I recently obtained a ReadyNAS NV by Infrant, on the recommendation of my friend Ben Franco, who’s done much research on large disk arrays. The ReadyNAS pretty much rules. I think my long-standing storage woes may finally be over.
It’s a dedicated Network Attached Storage (NAS) box that does RAID-0, RAID-1, RAID-5, or a proprietary combo of the three called “X-RAID”. X-RAID allows you to start with one disk, move to two, then three, then four, all without rebuilding the RAID or changing RAID levels.
It has a really nice web-based GUI. You would hardly know that deep-down it’s a Linux box running on a custom ASIC CPU containing a SPARC core and 4-channel SATA controller.
When a drive dies, if the temperature gets too high, or various other alert conditions, the web interface updates in real time and it will send you email.
I bought it with one 400GB drive. This gave me 400GB of unprotected storage (JBOD, with only one disk).

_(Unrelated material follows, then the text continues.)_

Relaxed structures: TaS2

Sheets with different numbers of (0001) layers were taken from layered TaS2, stacked as in the bulk. Each sheet stands free in vacuum, and its atoms and in-plane lattice relaxed.

A sheet of TaS2 (R3m), 1 layer, relaxed in PBE+D3(BJ) (GPAW):
3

I then added a 2nd 400GB disk, while it was turned on, and it immediately started building a RAID-1 system, giving me 400GB of protected storage. Below you can the status and log pages for when I had just added the 2nd disk.
At the bottom of the web UI, it has this little tiny dashboard showing the most important aspects of the device. Of course, all the icons are hot and if you mouse over them they give more detailed text descriptions and if you click on them you’re taken to the relevant status pages.
The box does SMB (aka CIFS, Windows file protocol), AFP (Apple File Protocol, the default protocol used when you connect to servers on Mac OS X, aka netatalk I think), NFS, HTTP, FTP, and rsync.
Of course, Mac OS X can do all of those protocols, but I’ve been using AFP to start since unlike SMB, it deals with character sets better, unlike NFS it deals with connect/re-connect more gracefully, and unlike HTTP/FTP/rsync, it gives me a disk I can mount.